Your instructions
Copy out all lines of the records in which the word "most" appears.

..........

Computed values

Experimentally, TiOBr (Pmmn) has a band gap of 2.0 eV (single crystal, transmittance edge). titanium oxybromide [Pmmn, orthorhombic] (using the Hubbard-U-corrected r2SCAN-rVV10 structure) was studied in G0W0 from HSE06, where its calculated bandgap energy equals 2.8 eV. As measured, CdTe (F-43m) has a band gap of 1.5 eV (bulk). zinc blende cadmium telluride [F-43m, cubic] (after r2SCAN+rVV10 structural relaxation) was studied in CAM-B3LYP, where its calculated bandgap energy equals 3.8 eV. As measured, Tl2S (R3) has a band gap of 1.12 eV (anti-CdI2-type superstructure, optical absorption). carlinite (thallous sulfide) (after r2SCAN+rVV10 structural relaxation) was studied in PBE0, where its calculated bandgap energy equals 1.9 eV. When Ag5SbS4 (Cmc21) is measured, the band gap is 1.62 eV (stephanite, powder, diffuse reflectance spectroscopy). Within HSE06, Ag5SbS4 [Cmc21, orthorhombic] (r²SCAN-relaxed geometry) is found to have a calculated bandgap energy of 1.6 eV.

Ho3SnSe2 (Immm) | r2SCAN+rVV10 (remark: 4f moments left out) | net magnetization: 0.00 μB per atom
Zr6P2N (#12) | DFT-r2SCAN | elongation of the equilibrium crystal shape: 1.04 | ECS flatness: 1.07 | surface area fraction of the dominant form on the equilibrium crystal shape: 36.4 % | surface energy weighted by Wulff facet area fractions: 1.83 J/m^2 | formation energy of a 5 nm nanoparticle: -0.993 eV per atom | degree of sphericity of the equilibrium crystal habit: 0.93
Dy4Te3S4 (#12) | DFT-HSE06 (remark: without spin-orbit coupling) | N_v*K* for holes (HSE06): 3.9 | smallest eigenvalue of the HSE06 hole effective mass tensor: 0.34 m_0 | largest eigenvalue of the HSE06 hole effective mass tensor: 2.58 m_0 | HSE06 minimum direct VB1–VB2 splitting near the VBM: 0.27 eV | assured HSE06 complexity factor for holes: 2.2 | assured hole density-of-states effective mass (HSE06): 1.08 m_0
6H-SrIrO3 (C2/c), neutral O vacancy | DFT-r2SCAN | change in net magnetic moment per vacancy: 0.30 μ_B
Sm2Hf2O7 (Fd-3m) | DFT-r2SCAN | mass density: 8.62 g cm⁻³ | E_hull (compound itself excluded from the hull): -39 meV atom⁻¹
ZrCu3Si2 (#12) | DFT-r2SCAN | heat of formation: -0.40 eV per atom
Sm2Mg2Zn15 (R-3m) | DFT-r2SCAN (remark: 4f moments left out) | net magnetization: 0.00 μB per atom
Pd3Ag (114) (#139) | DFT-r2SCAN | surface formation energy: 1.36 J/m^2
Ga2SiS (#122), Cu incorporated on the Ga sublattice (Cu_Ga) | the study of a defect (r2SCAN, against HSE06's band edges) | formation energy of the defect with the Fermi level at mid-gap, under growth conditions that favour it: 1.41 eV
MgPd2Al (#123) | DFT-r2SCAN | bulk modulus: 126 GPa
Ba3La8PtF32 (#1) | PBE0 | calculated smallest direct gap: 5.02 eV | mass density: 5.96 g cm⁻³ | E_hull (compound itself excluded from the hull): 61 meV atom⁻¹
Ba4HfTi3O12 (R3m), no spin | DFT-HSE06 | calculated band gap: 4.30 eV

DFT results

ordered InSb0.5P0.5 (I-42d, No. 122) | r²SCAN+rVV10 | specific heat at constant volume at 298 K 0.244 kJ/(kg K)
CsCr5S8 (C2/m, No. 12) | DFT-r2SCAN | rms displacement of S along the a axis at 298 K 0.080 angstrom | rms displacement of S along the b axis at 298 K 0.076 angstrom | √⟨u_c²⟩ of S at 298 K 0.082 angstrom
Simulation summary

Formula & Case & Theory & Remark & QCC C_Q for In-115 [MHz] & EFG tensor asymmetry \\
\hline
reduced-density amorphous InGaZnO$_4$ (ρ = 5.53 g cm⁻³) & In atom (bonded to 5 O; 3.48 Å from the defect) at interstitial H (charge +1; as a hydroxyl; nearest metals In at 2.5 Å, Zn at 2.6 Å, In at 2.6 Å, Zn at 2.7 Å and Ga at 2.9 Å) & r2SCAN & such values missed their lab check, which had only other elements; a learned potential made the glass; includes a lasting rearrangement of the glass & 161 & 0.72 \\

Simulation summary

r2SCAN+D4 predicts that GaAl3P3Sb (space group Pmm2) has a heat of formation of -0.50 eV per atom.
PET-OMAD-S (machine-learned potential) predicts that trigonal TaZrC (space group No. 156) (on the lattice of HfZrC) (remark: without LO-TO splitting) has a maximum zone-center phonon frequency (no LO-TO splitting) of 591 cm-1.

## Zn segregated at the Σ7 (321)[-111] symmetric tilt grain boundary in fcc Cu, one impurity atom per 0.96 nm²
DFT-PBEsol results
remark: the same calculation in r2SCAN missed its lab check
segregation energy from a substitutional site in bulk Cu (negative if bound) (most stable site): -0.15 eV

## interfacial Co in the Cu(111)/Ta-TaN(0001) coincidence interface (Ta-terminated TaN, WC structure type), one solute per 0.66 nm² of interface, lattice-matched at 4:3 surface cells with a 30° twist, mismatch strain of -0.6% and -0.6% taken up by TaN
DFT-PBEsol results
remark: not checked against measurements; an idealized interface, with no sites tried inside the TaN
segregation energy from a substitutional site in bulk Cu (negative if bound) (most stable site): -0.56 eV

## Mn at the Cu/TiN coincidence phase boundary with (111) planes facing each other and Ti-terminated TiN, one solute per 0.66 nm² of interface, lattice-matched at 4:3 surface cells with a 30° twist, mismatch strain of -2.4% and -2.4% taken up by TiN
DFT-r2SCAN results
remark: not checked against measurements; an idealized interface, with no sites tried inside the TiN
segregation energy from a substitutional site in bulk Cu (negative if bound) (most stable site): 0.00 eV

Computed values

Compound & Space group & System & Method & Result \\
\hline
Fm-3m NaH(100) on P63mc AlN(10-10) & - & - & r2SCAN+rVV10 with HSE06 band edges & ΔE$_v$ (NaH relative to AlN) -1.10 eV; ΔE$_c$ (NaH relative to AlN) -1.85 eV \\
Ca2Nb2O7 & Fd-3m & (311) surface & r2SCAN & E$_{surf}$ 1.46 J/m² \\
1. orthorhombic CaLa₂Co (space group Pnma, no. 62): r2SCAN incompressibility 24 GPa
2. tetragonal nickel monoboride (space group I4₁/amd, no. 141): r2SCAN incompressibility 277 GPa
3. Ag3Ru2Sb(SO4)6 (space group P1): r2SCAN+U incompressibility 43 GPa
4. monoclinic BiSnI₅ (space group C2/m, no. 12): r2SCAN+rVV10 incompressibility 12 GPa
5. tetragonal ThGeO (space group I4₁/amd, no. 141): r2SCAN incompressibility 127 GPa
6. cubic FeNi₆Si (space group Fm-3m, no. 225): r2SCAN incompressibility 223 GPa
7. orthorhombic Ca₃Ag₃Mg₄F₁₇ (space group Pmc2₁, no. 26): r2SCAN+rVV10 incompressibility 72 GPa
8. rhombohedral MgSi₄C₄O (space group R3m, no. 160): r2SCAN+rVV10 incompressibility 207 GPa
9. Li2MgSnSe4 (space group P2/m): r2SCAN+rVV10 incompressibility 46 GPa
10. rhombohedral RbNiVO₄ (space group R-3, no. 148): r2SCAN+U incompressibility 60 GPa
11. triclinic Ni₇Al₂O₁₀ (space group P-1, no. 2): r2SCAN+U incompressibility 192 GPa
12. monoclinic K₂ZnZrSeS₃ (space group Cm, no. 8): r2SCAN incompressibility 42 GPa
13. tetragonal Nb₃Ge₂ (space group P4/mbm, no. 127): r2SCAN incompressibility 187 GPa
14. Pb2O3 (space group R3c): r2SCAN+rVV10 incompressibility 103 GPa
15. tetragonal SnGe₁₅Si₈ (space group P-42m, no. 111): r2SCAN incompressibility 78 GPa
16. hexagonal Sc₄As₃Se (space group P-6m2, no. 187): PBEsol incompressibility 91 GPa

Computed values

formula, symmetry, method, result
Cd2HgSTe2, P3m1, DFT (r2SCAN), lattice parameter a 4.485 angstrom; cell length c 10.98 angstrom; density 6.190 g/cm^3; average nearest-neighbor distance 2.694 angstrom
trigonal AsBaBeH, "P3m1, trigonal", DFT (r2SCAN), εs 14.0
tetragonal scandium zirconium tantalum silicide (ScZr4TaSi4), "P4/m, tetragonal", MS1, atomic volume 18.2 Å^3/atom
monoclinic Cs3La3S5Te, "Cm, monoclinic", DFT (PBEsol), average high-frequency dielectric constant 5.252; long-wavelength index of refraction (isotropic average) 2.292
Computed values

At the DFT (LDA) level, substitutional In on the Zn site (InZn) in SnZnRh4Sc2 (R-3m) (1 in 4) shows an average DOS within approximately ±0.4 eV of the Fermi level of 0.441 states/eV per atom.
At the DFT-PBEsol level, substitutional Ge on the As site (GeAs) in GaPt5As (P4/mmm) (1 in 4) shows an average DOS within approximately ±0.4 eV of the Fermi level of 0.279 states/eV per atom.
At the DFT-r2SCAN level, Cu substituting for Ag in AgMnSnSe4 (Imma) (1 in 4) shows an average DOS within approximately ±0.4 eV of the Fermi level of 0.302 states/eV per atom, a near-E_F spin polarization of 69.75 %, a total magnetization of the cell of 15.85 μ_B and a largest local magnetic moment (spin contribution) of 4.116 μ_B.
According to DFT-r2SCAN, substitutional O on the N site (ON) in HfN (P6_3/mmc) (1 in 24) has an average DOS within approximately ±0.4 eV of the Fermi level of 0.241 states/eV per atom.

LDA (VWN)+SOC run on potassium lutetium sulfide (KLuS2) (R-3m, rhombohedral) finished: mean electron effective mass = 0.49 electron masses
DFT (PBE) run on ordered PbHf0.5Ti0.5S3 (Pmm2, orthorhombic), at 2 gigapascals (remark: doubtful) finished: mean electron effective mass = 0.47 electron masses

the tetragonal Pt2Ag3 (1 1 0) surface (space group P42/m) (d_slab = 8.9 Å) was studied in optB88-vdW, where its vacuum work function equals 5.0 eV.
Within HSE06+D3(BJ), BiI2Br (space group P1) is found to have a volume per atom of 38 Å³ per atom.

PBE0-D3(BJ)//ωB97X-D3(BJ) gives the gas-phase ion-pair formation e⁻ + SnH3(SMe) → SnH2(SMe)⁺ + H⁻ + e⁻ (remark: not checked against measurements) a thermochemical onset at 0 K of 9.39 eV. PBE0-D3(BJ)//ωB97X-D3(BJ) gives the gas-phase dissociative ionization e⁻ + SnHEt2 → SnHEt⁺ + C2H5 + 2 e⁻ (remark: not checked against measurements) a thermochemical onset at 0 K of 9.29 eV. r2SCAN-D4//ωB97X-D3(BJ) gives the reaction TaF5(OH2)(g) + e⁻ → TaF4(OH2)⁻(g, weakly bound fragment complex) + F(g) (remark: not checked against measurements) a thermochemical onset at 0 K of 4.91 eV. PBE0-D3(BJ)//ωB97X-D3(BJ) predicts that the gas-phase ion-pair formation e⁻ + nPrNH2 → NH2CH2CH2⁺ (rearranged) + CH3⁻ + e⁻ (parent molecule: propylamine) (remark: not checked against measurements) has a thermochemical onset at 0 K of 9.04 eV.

..........

The answer
segregation energy from a substitutional site in bulk Cu (negative if bound) (most stable site): -0.15 eV
segregation energy from a substitutional site in bulk Cu (negative if bound) (most stable site): -0.56 eV
segregation energy from a substitutional site in bulk Cu (negative if bound) (most stable site): 0.00 eV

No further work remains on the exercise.